Active Member

March 25, 2020

My office upgraded to Office 365 and the existing queries we have are not functioning as they were before. The date column is being modified to return dates in the General format, vs the Date format. This causes issues in every file that uses the date column.
It seems to be applying this format to new rows after refreshing the data (i.e. it is not applied to rows that already existed in the file prior to the refresh). Below is an image of an example of what the dates look like after a refresh.
I reverted back to Excel 2016, and the queries refresh without any changes to the date formats, so I am assuming this is an issue in Office 365.
Anyone else experiencing this issue or have any recommendations? Queries can be rebuilt, but this is not efficient as we use a large number of them in several files.

Active Member

March 25, 2020

Hi Mynda,
Thank you for the response.
Yes the data type is set to Date. I have even tried deleting this query step and creating a new one to set the column as type Date but it did not correct the problem. The confusing part of this is that it does not happen when refreshing the query in Excel 2016; only Excel 365. Also, only some of the values in the column are type General, while others have the correct Date type.


July 16, 2010

Hi Frank,
We've checked the obvious things so I'm not sure of the cause.
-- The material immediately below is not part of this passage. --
mean size). 67% of those layers were of O, H, NH or Cp, and 89% on pure metals. A full layer can jam, since a step's products need their whole size in it, which can give a false lack of growth. Growth can be very sensitive to those sizes: making one residue 7% smaller cut one cycle's a hundredfold, and giving fragments that differ only in H their own sizes, in place of one, moved some onsets by over 200 K, in several functionals alike. The model also assumes that H crowds only H, that bare metal atoms crowd only each other, that a co-reactant's own O, N, halogen, Si, B, Al or Zn species crowd only each other (but for O beside a halide or oxide precursor), and that all the rest crowd each other. In DFT's layers those groups do crowd each other. The assumption stands in for a real layer's defects and for reactions on top of it, so the groups' amounts can add up to more than a real face holds. One further run has a single group."}, "checks_against_measurements": ["This model missed our pass mark against published processes (70% of each outcome right, and temperatures within 50 K, better than guessing their median and 75% in order). So did an earlier version, whose cases guided its changes. It ran at its own doses, on flat faces, and is fitted to no case, but wasn't built blind to any. Growth counted, self-limited or not, at any temperature that the paper tried, unless one foreign solid stayed favoured. The figures are rev-vdW-DF2's. Its new cases are too few for a pass. Of 6 processes that grew the metal, it grew it in 3, but all of those are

I've had this happen from time to time too and I just apply the number format to the query output table in the Excel worksheet and after that the format sticks and is applied to new data.
See if that fixes it.
Mynda

Active Member

March 25, 2020

That does fix it, however, the table is also used in a PowerPivot measure. The date is used to calculate a weighted average cost and the General format causes the calculation to break.
I tried a process of elimination to identify the problem and it appears this happens when they query is merged with another query. If I remove the merge step, the dates format normally. Maybe this is just a bug.


July 16, 2010

Hi Frank,
If the data is used in Power Pivot then it should be loaded direct from Power Query to the Data Model/Power Pivot and not loaded to Power Pivot via the worksheet table. Power Query should be loading that column to Power Pivot with the data type set to date.
That said, it sounds like there might be some data in the other table that's being merged that is not able to be set to a date data type, and this is causing the whole column data type to change.